People who are new to Twitter sometimes ask me how to get followers and how they can build relationships using Twitter. My first response is always, “try being a human being.”
That’s a great place to start, but of course there’s more to understanding Twitter etiquette than just a vague idea of being human.
If you’ve been on Twitter for a while, this list probably won’t surprise you too much, but a reminder of good etiquette never hurts. For those who want to improve their Twitter presence, understanding what not to do is often a useful way of understanding what todo.
1) Dumping Tons of Tweets at Once
How many times have you unfollowed someone because they sent a lot of tweets all at once? Even worse, they’re usually not even meaningful tweets.
I have a feeling this is a problem of automation. While social media automation is a necessity for maximum success, there are ways of bad automation. When I see someone dump multiple tweets all within a matter of seconds, it’s easy to assume they’re not engaged.
I know they’re not interested in holding a conversation on Twitter and I know they’re not monitoring their Twitter automation very closely, so it’s unlikely I’m going to follow them.
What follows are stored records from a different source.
O 10.257 3.609 17.027
C 0.322 4.438 16.989
H 6.98 9.683 17.169
H 2.971 9.888 17.238
H 4.57 10.646 17.242
C 8.907 10.659 17.201
H 7.469 1.814 17.254
H 0.839 10.831 17.579
C 3.124 5.016 17.726
H 9.939 8.803 17.702
C 7.869 1.074 17.951
C 2.232 1.635 18.125
H 1.73 2.6 18.175
C 9.454 9.64 18.204
O 3.972 4.5 18.301
H 8.701 1.53 18.491
H 3.221 1.745 18.572
C 1.175 6.857 18.561
H 7.089 0.819 18.672
H 1.669 0.928 18.735
H 8.634 9.24 18.804
H 10.172 10.081 18.897
O 0.958 7.366 19.568

A slab (C11H45N45O2Si31), relaxed in r2SCAN+rVV10 with the first 39 atoms held:
134
Lattice="10.7284 0 0 0.5929 10.8538 0 0 0 27.5" pbc="T T F"
H 2.188 4.547 6
H 5.754 2.33 6.18
H 10.494 4.261 6.169
H 3.997 7.335 6.398
H 6.981 8.052 6.417
H 3.483 2.948 6.589
H 6.258 10.457 6.727
H 5.228 4.859 6.786
Si 1.007 4.577 6.898
H 1.956 8.568 7.009
H 10.335 1.802 7.178
N 3.734 6.919 7.282
Si 5.192 1.868 7.478
N 3.711 2.662 7.536
N 8.811 6.255 7.483
H 2.967 10.382 7.474
N 5.474 0.144 7.553
H 8.732 0.884 7.605
H 11.187 8.916 7.608
N 0.959 6.191 7.706
Si 7.428 7.49 7.714
N 8.138 0.096 7.828
Si 4.791 5.75 7.882
Si 2.231 7.385 7.867
N 10.335 8.554 8.019
N 1.193 3.546 8.275
Si 10.277 6.88 8.401
N 3.258 10.443 8.433
Si 10.619 2.415 8.501
N 6.178 6.616 8.522
Si 6.697 0.455 8.707
N 6.376 2.136 8.839
Si 2.889 3.427 8.774
Si 9.291 9.658 8.783
Si 8.696 4.95 8.914
N 7.897 8.588 8.904
N 9.094 3.269 8.985
N 3.942 4.813 9.137
N 2.371 7.853 9.543
Si 2.255 0.792 9.618
N 0.53 1.129 9.563
Si 3.485 9.259 9.629
Si 7.503 3.029 9.841
N 9.795 5.971 9.78
N 7.274 4.742 9.89
N 3.065 2.263 10.004
N 4.977 8.621 9.994
Si 6.634 8.918 10.034
Si 6.424 6.2 10.213
N 9.637 10.496 10.325
N 7.095 10.53 10.351
Si 3.927 5.089 10.826
N 3.421 10.556 10.81
Si 10.514 0.256 10.9
Si 1.971 7.058 11.098
N 7.027 7.594 11.1
N 5.016 6.278 11.249
N 2.302 5.334 11.272
Si 10.04 5.742 11.431
N 7.805 2.479 11.462
Si 8.411 10.298 11.527
Si 3.649 2.448 11.628
N 4.629 3.788 11.614
Si 4.713 7.94 11.615
N 0.958 9.675 11.624
N 10.529 4.11 11.766
N 0.39 7.04 11.755
N 3.041 7.984 12.136
N 4.737 1.272 12.247
N 10.487 1.353 12.273
Si 9.448 2.784 12.277
Si 4.383 10.703 12.258
Si 1.431 4.248 12.369
Si 10.641 8.554 12.432
N 8.967 8.828 12.387
Si 6.466 1.76 12.536
H 5.121 3.992 12.481
N 8.744 6.012 12.509
Si 7.913 7.484 12.544
N 2.208 2.698 12.596
N 5.238 9.272 12.601
Si 2.147 9.348 12.835
N 7.293 0.309 12.886
Si 1.272 1.373 13.212
H 8.531 5.283 13.18
N 2.933 10.825 13.313
H 5.871 9.17 13.386
H 7.771 0.185 13.773
N 6.277 2.892 13.807
N 9.122 3.223 13.922
N 0.877 8.779 13.881
N 1.315 4.896 13.977
H 0.998 5.858 14.008
N 6.953 7.529 13.984
H 7.133 3.319 14.15
H 6.266 6.788 14.067
H 9.918 3.743 14.29
H 9.005 2.408 14.525
H 5.631 2.656 14.545
H 2.163 4.821 14.524
H 0.999 8.098 14.616
O 0.841 1.668 14.799
H 3.61 1.717 14.773
H 7.474 7.583 14.848
O 8.957 0.658 15.296
H 8.075 9.496 15.543
H 2.931 3.134 15.581
C 3.389 2.158 15.744
H 3.841 10.258 15.733
C 1.094 1.096 15.969
H 9.393 8.42 16.027
C 9.491 0.201 16.308
H 4.33 2.302 16.282
C 8.605 9.081 16.4
C 2.491 1.255 16.584
C 0.135 0.434 16.676
C 3.747 10.727 16.713
H 6.933 0.691 16.866
H 7.905 8.491 16.999
H 4.745 10.843 17.143
C 9.194 10.211 17.249
H 3.169 10.066 17.362
H 0.457 0.034 17.623
C 7.463 0.273 17.723
H 1.857 2.859 17.923
C 2.358 1.891 17.981
H 10.742 8.974 18.16
H 7.849 1.099 18.326
H 7.35 10.561 18.335
H 3.355 2.044 18.4
C 9.912 9.618 18.458
H 1.799 1.258 18.67
H 9.211 9.007 19.032
H 10.294 10.392 19.127

A slab (C17H45MoN45O8Si31), relaxed in r2SCAN+rVV10 with the first 39 atoms held:
147
Lattice="10.7284 0 0 0.5929 10.8538 0 0 0 27.5" pbc="T T F"
H 2.188 4.547 6
H 5.754 2.33 6.18
H 10.494 4.261 6.169
H 3.997 7.335 6.398
H 6.981 8.052 6.417
H 3.483 2.948 6.589
H 6.258 10.457 6.727
H 5.228 4.859 6.786
Si 1.007 4.577 6.898
H 1.956 8.568 7.009
H 10.335 1.802 7.178
N 3.734 6.919 7.282
Si 5.192 1.868 7.478
N 3.711 2.662 7.536
N 8.811 6.255 7.483
H 2.967 10.382 7.474
N 5.474 0.144 7.553
H 8.732 0.884 7.605
H 11.187 8.916 7.608
N 0.959 6.191 7.706
Si 7.428 7.49 7.714
N 8.138 0.096 7.828
Si 4.791 5.75 7.882
Si 2.231 7.385 7.867
N 10.335 8.554 8.019
N 1.193 3.546 8.275
Si 10.277 6.88 8.401
N 3.258 10.443 8.433
Si 10.619 2.415 8.501
N 6.178 6.616 8.522
Si 6.697 0.455 8.707
N 6.376 2.136 8.839
Si 2.889 3.427 8.774
Si 9.291 9.658 8.783
Si 8.696 4.95 8.914
N 7.897 8.588 8.904
N 9.094 3.269 8.985
N 3.942 4.813 9.137
N 2.371 7.853 9.543
Si 2.261 0.795 9.619
N 0.538 1.139 9.57
Si 3.484 9.259 9.629
Si 7.503 3.026 9.84
N 9.793 5.972 9.782
N 7.275 4.739 9.895
N 3.071 2.265 10.007
N 4.978 8.626 9.995
Si 6.636 8.918 10.034
Si 6.421 6.196 10.213
N 7.1 10.53 10.343
N 9.646 10.524 10.318
Si 3.92 5.088 10.827
N 3.426 10.558 10.81
Si 10.529 0.264 10.906
Si 1.966 7.056 11.098
N 7.022 7.592 11.096
N 5.01 6.279 11.241
N 2.295 5.332 11.276
Si 10.031 5.737 11.434
N 7.808 2.451 11.455
Si 8.423 10.329 11.51
Si 3.651 2.449 11.635
N 4.629 3.79 11.612
Si 4.711 7.939 11.612
N 0.961 9.669 11.603
N 10.517 4.098 11.755
N 0.384 7.038 11.755
N 3.037 7.985 12.136
N 4.74 1.271 12.261
N 10.506 1.345 12.299
Si 9.45 2.766 12.281
Si 4.384 10.703 12.26
Si 1.422 4.243 12.369
Si 10.636 8.559 12.414
N 8.96 8.849 12.364
Si 6.47 1.776 12.546
H 5.112 4.007 12.481
N 8.738 6.023 12.515
Si 7.912 7.5 12.536
N 2.212 2.699 12.604
N 5.245 9.272 12.6
Si 2.14 9.352 12.825
N 7.38 0.375 12.891
Si 1.288 1.379 13.246
H 8.54 5.309 13.207
N 2.931 10.822 13.31
H 5.823 9.123 13.423
H 7.911 10.699 13.747
N 6.27 2.924 13.79
N 9.121 3.216 13.916
N 0.863 8.79 13.866
N 1.273 4.852 13.972
N 6.982 7.609 13.988
H 7.096 3.41 14.117
H 0.978 5.809 14.102
H 6.296 6.87 14.108
H 9.927 3.707 14.301
H 5.578 2.779 14.507
H 8.9 2.46 14.558
H 0.988 8.102 14.594
H 3.673 1.78 14.681
H 1.973 4.602 14.653
H 7.55 7.614 14.825
O 0.901 1.678 14.864
C 3.953 6.65 14.919
H 8.868 9.459 15.169
H 3.99 10.195 15.429
O 3.211 7.178 15.585
C 3.543 2.085 15.718
H 3.114 3.089 15.738
O 7.313 5.308 15.852
H 7.768 10.649 15.913
C 1.242 1.055 15.997
C 8.381 9.765 16.1
H 4.527 2.132 16.195
O 8.966 1.465 16.435
C 7.965 4.559 16.435
H 7.726 8.961 16.443
C 2.689 1.099 16.508
H 10.92 8.623 16.514
C 3.93 10.557 16.454
C 9.618 0.434 16.726
C 0.317 0.399 16.755
H 4.939 10.621 16.872
O 1.083 4.717 16.963
H 3.367 9.834 17.045
C 10.814 4.17 17.128
C 9.426 10.055 17.183
C 10.297 8.815 17.388
H 1.325 10.615 17.525
H 9.657 7.947 17.558
Mo 9.017 3.41 17.73
C 2.679 1.567 17.977
H 2.216 2.549 18.078
H 3.709 1.643 18.331
H 10.944 8.907 18.263
H 7.405 0.356 18.351
C 7.204 2.919 18.539
C 8.699 10.389 18.495
H 2.152 0.873 18.631
H 8.142 9.51 18.827
C 8.969 4.967 18.895
O 6.184 2.762 19.038
C 9.997 2.417 19.237
H 9.399 10.66 19.287
O 8.938 5.904 19.571
O 10.532 1.953 20.137

A slab (C16H45MoN45O7Si31), relaxed in r2SCAN+rVV10 with the first 39 atoms held:
145
Lattice="10.7284 0 0 0.5929 10.8538 0 0 0 27.5" pbc="T T F"
H 2.188 4.547 6
H 5.754 2.33 6.18
H 10.494 4.261 6.169
H 3.997 7.335 6.398
H 6.981 8.052 6.417
H 3.483 2.948 6.589
H 6.258 10.457 6.727
H 5.228 4.859 6.786
Si 1.007 4.577 6.898
H 1.956 8.568 7.009
H 10.335 1.802 7.178
N 3.734 6.919 7.282
Si 5.192 1.868 7.478
N 3.711 2.662 7.536
N 8.811 6.255 7.483
H 2.967 10.382 7.474
N 5.474 0.144 7.553
H 8.732 0.884 7.605
H 11.187 8.916 7.608
N 0.959 6.191 7.706
Si 7.428 7.49 7.714
N 8.138 0.096 7.828
Si 4.791 5.75 7.882
Si 2.231 7.385 7.867
N 10.335 8.554 8.019
N 1.193 3.546 8.275
Si 10.277 6.88 8.401
N 3.258 10.443 8.433
Si 10.619 2.415 8.501
N 6.178 6.616 8.522
Si 6.697 0.455 8.707
N 6.376 2.136 8.839
Si 2.889 3.427 8.774
Si 9.291 9.658 8.783
Si 8.696 4.95 8.914
N 7.897 8.588 8.904
N 9.094 3.269 8.985
N 3.942 4.813 9.137
N 2.371 7.853 9.543
Si 2.26 0.796 9.618
N 0.536 1.14 9.573
Si 3.484 9.258 9.627
Si 7.504 3.027 9.839
N 9.796 5.97 9.781
N 7.274 4.738 9.89
N 3.068 2.266 10.009
N 4.977 8.624 9.993
Si 6.635 8.917 10.033
Si 6.423 6.196 10.214
N 7.099 10.529 10.34
N 9.646 10.525 10.321
Si 3.921 5.089 10.826
N 3.429 10.557 10.805
Si 10.53 0.265 10.913
Si 1.965 7.057 11.103
N 7.025 7.592 11.094
N 5.012 6.279 11.245
N 2.299 5.334 11.284
Si 10.03 5.739 11.434
N 7.81 2.457 11.457
Si 8.421 10.329 11.507
Si 3.653 2.451 11.635
N 4.635 3.79 11.607
Si 4.708 7.94 11.61
N 0.959 9.667 11.607
N 10.524 4.104 11.769
N 11.11 7.041 11.76
N 3.038 7.986 12.139
Si 4.388 10.702 12.25
N 4.743 1.272 12.254
N 10.514 1.35 12.309
Si 9.454 2.771 12.285
Si 1.427 4.248 12.384
Si 10.63 8.562 12.424
N 8.953 8.85 12.371
Si 6.471 1.781 12.543
H 5.116 4.005 12.477
N 8.72 6.013 12.494
Si 7.907 7.496 12.538
N 2.222 2.705 12.615
N 5.257 9.275 12.588
Si 2.139 9.349 12.827
N 7.382 0.382 12.884
H 8.583 5.326 13.228
Si 1.303 1.38 13.253
N 2.936 10.818 13.297
H 5.798 9.121 13.434
H 7.873 10.682 13.72
N 6.26 2.919 13.803
N 9.116 3.23 13.914
N 0.86 8.8 13.873
N 1.281 4.852 13.994
N 6.98 7.6 14.001
H 0.944 5.8 14.104
H 6.285 6.869 14.119
H 7.085 3.393 14.151
H 9.941 3.685 14.305
H 5.569 2.741 14.515
H 8.865 2.488 14.56
H 2.05 4.685 14.628
H 0.964 8.13 14.622
H 3.737 1.506 14.683
H 7.564 7.593 14.828
O 0.962 1.665 14.885
H 8.888 9.751 15.195
H 3.831 9.922 15.321
H 7.196 0.205 15.722
C 3.654 1.767 15.735
O 9.172 6.206 15.679
H 3.338 2.809 15.816
C 1.251 0.986 16
C 8.306 10.148 16.033
H 4.644 1.677 16.191
C 9.206 5.235 16.302
H 7.558 9.406 16.323
C 3.784 10.235 16.361
C 2.703 0.838 16.486
O 9.093 1.808 16.483
C 0.263 0.445 16.771
C 9.585 0.69 16.771
H 10.557 8.77 16.847
H 4.783 10.164 16.798
H 3.13 9.552 16.907
O 1.805 4.447 17.062
C 0.725 4.097 17.245
C 9.218 10.443 17.232
H 1.196 10.604 17.527
C 9.92 9.152 17.647
Mo 9.496 3.78 17.671
H 9.171 8.391 17.872
C 2.77 1.215 17.982
H 7.229 1.015 18.098
C 7.477 3.727 18.088
H 2.408 2.226 18.162
H 3.813 1.17 18.305
O 6.357 3.786 18.317
C 7.766 0.113 18.39
H 10.523 9.281 18.548
H 2.2 0.529 18.609
H 7.629 10.203 18.67
C 9.653 5.284 18.894
H 8.37 0.334 19.271
C 10.047 2.615 19.276
O 9.75 6.175 19.623
O 10.419 2.085 20.22
Mo 1.075 3.26 20.962
Mo 1.081 10.131 20.959
Mo -1.149 7.951 21.443
Mo 3.305 7.951 21.446
Mo -3.374 5.809 21.997
Mo 1.082 5.806 22.001
Mo -1.144 3.631 22.477
Mo -1.142 10.5 22.482
Mo -3.366 8.333 22.975
Mo 1.087 8.331 22.979
Mo -1.136 6.168 23.5
Mo 3.32 6.17 23.5
Mo 1.095 4.013 24.022
Mo 1.095 10.878 24.022
Mo -1.131 1.809 24.449
Mo -1.132 8.677 24.449
Mo -3.355 6.543 25.067
Mo 1.102 6.543 25.066
Mo -1.124 4.411 25.535
Mo -1.124 11.278 25.537
Mo 1.106 2.17 25.946
Mo 1.107 9.036 25.946

A periodic cell (ClMo108), relaxed in r2SCAN with the first 14 atoms held:
109
Lattice="4.4559 6.867 0 -4.4559 6.867 0 0 0 28.1963" pbc="T T T"
Mo 1.114 2.808 0.49
Mo -1.114 4.983 0.503
Mo 1.114 9.675 0.49
Mo -1.114 11.85 0.503
Mo -3.342 7.111 1.03
Mo 1.114 7.111 1.03
Mo -1.114 2.448 1.872
Mo -1.114 9.315 1.872
Mo -1.114 6.894 26.593
Mo 3.342 6.894 26.593
Mo 1.114 4.845 27.133
Mo 1.114 11.712 27.133
Mo -1.114 2.544 27.307
Mo -1.114 9.411 27.307
Mo 1.116 4.705 2.191
Mo 1.117 11.572 2.192
Mo -1.111 6.81 2.626
Mo 3.344 6.811 2.624
Mo 1.117 2.089 3.308
Mo 1.117 8.957 3.307
Mo -1.109 4.307 3.722
Mo -1.11 11.174 3.72
Mo -3.337 6.459 4.209
Mo 1.119 6.46 4.21
Mo -1.107 1.752 4.787
Mo -1.108 8.619 4.79
Mo 1.12 3.938 5.259
Mo 1.123 10.805 5.259
Mo -1.106 6.111 5.741
Mo 3.349 6.111 5.738
Mo -3.332 8.268 6.289
Mo 1.123 8.268 6.286
Mo -1.105 3.578 6.786
Mo -1.104 10.443 6.781
Mo -3.332 5.749 7.283
Mo 1.124 5.749 7.283
Mo -1.1 7.906 7.822
Mo 3.353 7.907 7.819
Mo 1.125 3.219 8.316
Mo 1.128 10.084 8.316
Mo -1.103 5.395 8.811
Mo 3.355 5.389 8.806
Mo -3.328 7.561 9.327
Mo 1.127 7.559 9.326
Mo -1.101 9.725 9.841
Mo -1.093 2.862 9.86
Mo 1.135 5.051 10.308
Mo 1.131 11.91 10.301
Mo -1.096 7.206 10.894
Mo 3.371 7.206 10.879
Mo 1.129 2.482 11.385
Mo 1.137 9.349 11.38
Mo -1.086 4.702 11.814
Mo -1.11 11.565 11.8
Mo -3.367 6.885 12.349
Mo 1.198 6.874 12.413
Mo -1.083 8.951 12.916
Mo -1.099 2.08 12.982
Mo 1.145 4.351 13.234
Mo 1.079 11.183 13.191
Mo 1.028 1.923 14.63
Mo -1.134 4.03 14.62
Cl -2.566 6.362 14.624
Mo -0.171 6.548 14.636
Mo 1.113 8.797 14.605
Mo -1.136 10.852 14.62
Mo 3.058 6.559 15.034
Mo 1.11 4.327 16.036
Mo 1.046 11.234 16.028
Mo -1.137 2.132 16.314
Mo -1.095 8.969 16.346
Mo 1.15 6.888 16.848
Mo -3.406 6.915 16.89
Mo -1.128 4.744 17.442
Mo -1.141 11.591 17.454
Mo 1.103 2.522 17.884
Mo 1.099 9.406 17.878
Mo -1.123 7.248 18.373
Mo 3.334 7.247 18.363
Mo 1.099 11.957 18.949
Mo 1.106 5.084 18.96
Mo -1.123 2.911 19.403
Mo -1.127 9.772 19.419
Mo -3.356 7.607 19.921
Mo 1.101 7.613 19.932
Mo 3.331 5.447 20.439
Mo -1.126 5.451 20.441
Mo 1.105 10.153 20.949
Mo 1.103 3.282 20.952
Mo -1.119 7.974 21.433
Mo 3.33 7.971 21.429
Mo -3.348 5.827 21.986
Mo 1.104 5.823 21.99
Mo -1.123 3.65 22.468
Mo -1.119 10.517 22.473
Mo -3.347 8.348 22.965
Mo 1.109 8.349 22.971
Mo -1.118 6.184 23.494
Mo 3.336 6.183 23.493
Mo 1.109 4.025 24.015
Mo 1.11 10.891 24.015
Mo -1.117 1.821 24.442
Mo -1.119 8.688 24.442
Mo -3.345 6.55 25.062
Mo 1.111 6.552 25.064
Mo -1.116 4.418 25.53
Mo -1.116 11.285 25.532
Mo 1.111 2.175 25.942
Mo 1.113 9.045 25.943

A periodic cell (ClMo107), relaxed in r2SCAN with the first 14 atoms held:
108
Lattice="4.4559 6.867 0 -4.4559 6.867 0 0 0 28.1963" pbc="T T T"
Mo 1.114 2.808 0.49
Mo -1.114 4.983 0.503
Mo 1.114 9.675 0.49
Mo -1.114 11.85 0.503
Mo -3.342 7.111 1.03
Mo 1.114 7.111 1.03
Mo -1.114 2.448 1.872
Mo -1.114 9.315 1.872
Mo -1.114 6.894 26.593
Mo 3.342 6.894 26.593
Mo 1.114 4.845 27.133
Mo 1.114 11.712 27.133
Mo -1.114 2.544 27.307
Mo -1.114 9.411 27.307
Mo 1.115 4.704 2.205
Mo 1.114 11.569 2.205
Mo -1.115 6.81 2.64
Mo 3.344 6.81 2.64
Mo 1.115 2.089 3.327
Mo 1.115 8.952 3.323
Mo -1.114 4.302 3.742
Mo -1.112 11.169 3.742
Mo -3.341 6.457 4.234
Mo 1.114 6.454 4.238
Mo -1.113 1.747 4.812
Mo -1.112 8.614 4.813
Mo 1.116 3.931 5.29
Mo 1.115 10.802 5.29
Mo -1.11 6.105 5.77
Mo 3.342 6.104 5.77
Mo -3.34 8.257 6.333
Mo 1.116 8.261 6.322
Mo -1.109 3.569 6.826
Mo -1.115 10.436 6.826
Mo -3.339 5.738 7.326
Mo 1.116 5.743 7.338
Mo -1.116 7.901 7.869
Mo 3.348 7.901 7.868
Mo 1.116 3.207 8.357
Mo 1.116 10.074 8.358
Mo -1.115 5.386 8.845
Mo 3.348 5.387 8.844
Mo -3.339 7.557 9.423
Mo 1.117 7.554 9.371
Mo -1.105 2.844 9.918
Mo -1.117 9.71 9.917
Mo 1.119 5.013 10.34
Mo 1.116 11.906 10.362
Mo -1.113 7.179 10.931
Mo 3.348 7.181 10.93
Mo 1.117 9.348 11.404
Mo 1.117 2.467 11.504
Mo -1.084 4.679 11.839
Mo -1.135 11.55 11.836
Mo 1.12 6.93 12.435
Mo -3.34 6.842 12.525
Mo -1.117 1.947 13.045
Mo -1.109 8.814 13.045
Mo 1.114 11.162 13.208
Cl 1.104 4.767 13.422
Mo -1.06 4.015 14.509
Mo -1.176 10.883 14.503
Mo 1.112 1.817 14.627
Mo 1.113 8.762 14.62
Mo -1.156 6.604 15.198
Mo 3.38 6.603 15.196
Mo 1.111 4.399 15.916
Mo 1.11 11.243 15.928
Mo -1.123 2.172 16.279
Mo -1.11 9.04 16.277
Mo -3.344 6.91 16.717
Mo 1.111 6.931 16.731
Mo -1.117 4.784 17.379
Mo -1.117 11.652 17.378
Mo 1.112 2.571 17.818
Mo 1.111 9.442 17.826
Mo -1.111 7.28 18.331
Mo 3.335 7.28 18.331
Mo 1.112 5.112 18.866
Mo 1.112 11.988 18.88
Mo -1.116 2.941 19.363
Mo -1.115 9.808 19.363
Mo -3.344 7.627 19.849
Mo 1.112 7.634 19.851
Mo -1.113 5.478 20.396
Mo 3.338 5.477 20.396
Mo 1.113 3.308 20.899
Mo 1.113 10.176 20.903
Mo -1.116 8.002 21.401
Mo 3.342 8.002 21.401
Mo -3.343 5.848 21.945
Mo 1.113 5.847 21.94
Mo -1.114 3.674 22.436
Mo -1.115 10.541 22.436
Mo -3.342 8.366 22.93
Mo 1.114 8.367 22.93
Mo -1.114 6.199 23.467
Mo 3.342 6.199 23.467
Mo 1.114 4.038 23.987
Mo 1.114 10.905 23.989
Mo -1.113 1.835 24.423
Mo -1.114 8.702 24.424
Mo -3.342 6.56 25.04
Mo 1.115 6.56 25.038
Mo -1.113 4.426 25.518
Mo -1.114 11.292 25.518
Mo 1.114 2.182 25.924
Mo 1.115 9.049 25.923

A slab (ClMo107), relaxed in r2SCAN with the first 14 atoms held:
108
Lattice="4.4559 6.867 0 -4.4559 6.867 0 0 0 39.98" pbc="T T F"
Mo -1.113 6.954 18.646
Mo 3.343 6.954 18.646
Mo 1.115 4.88 19.193
Mo 1.115 11.747 19.193
Mo -1.113 2.616 19.312
Mo -1.113 9.483 19.312
Mo 1.115 2.745 20.704
Mo -1.113 4.949 20.741
Mo 1.115 9.612 20.704
Mo -1.113 11.816 20.741
Mo -3.341 7.062 21.288
Mo 1.115 7.062 21.288
Mo -1.113 2.389 22.086
Mo -1.113 9.256 22.086
Mo -1.116 4.169 6.5
Mo -1.116 11.036 6.5
Mo 1.112 1.925 6.999
Mo 1.112 8.792 6.999
Mo -1.116 6.515 7.423
Mo 3.34 6.515 7.423
Mo 1.112 4.425 7.795
Mo 1.112 11.292 7.795
Mo -1.116 2.307 8.275
Mo -1.116 9.174 8.275
Mo -3.344 6.995 8.815
Mo 1.112 6.995 8.815
Mo -1.116 4.835 9.396
Mo -1.116 11.702 9.396
Mo 1.112 2.668 9.897
Mo 1.112 9.534 9.896
Mo -1.116 7.355 10.406
Mo 3.34 7.355 10.406
Mo -3.344 5.183 10.884
Mo 1.112 5.183 10.884
Mo -1.116 3.005 11.395
Mo -1.115 9.872 11.395
Mo -3.343 7.704 11.907
Mo 1.113 7.704 11.907
Mo -1.115 5.543 12.44
Mo 3.341 5.543 12.44
Mo 1.113 3.382 12.953
Mo 1.113 10.249 12.953
Mo -1.115 8.071 13.436
Mo 3.341 8.071 13.436
Mo -3.343 5.913 13.974
Mo 1.113 5.913 13.974
Mo -1.115 3.74 14.469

2) Relentlessly Tweeting Quotes
I’m as big a fan of inspirational quotes as the next guy, but a lot of people really overdo it.
Before I follow people, I usually check their profile to see what kind of content they tweet. When I see three of the last five tweets are random quotes, I’m skeptical about whether I want them in my Twitter feed.
Tweeting a quote occasionally isn’t a big deal, but if you’re tweeting lots of quotes on a daily basis, I think you’re doing yourself a disservice. I understand the purpose may be to get a lot of retweets. However, tweeting a certain way simply to maximize retweets on less-than-valuable information isn’t a great strategy in most cases.
At the end of the day, the number of retweets you receive is just that: a number. If those retweets aren’t furthering your relationships with others or resulting in leads of any sort, what’s the point?
3) Minimal Retweeting or Conversation
Similar to #2 above, I like connecting with people who actively take part in the Twitter-verse. Anybody can set up an aggregated RSS feed and push out random content. I’m more interested in the people who take the time to converse, do the old fashioned retweet (using RT @username [tweet]), and so on.
When I look at a profile and see zero interaction with others, I wonder why that person is even there. It’s like going to a party and standing in the corner with your back to everyone else.
4) Identical Tweets Nearly Every Day
I won’t name names, but there are some very prominent social media marketers who tweet the same 8-10 tweets every single night. Of course, it’s automated and painfully obvious.
I don’t understand this strategy. Sure, you probably get retweets, but to what benefit and at what cost? You look disengaged, you look lazy, and the tweets lose value as they’re shared more and more. There’s no way you can build relationships by pushing the same generic social media tips every single night between midnight and 4am.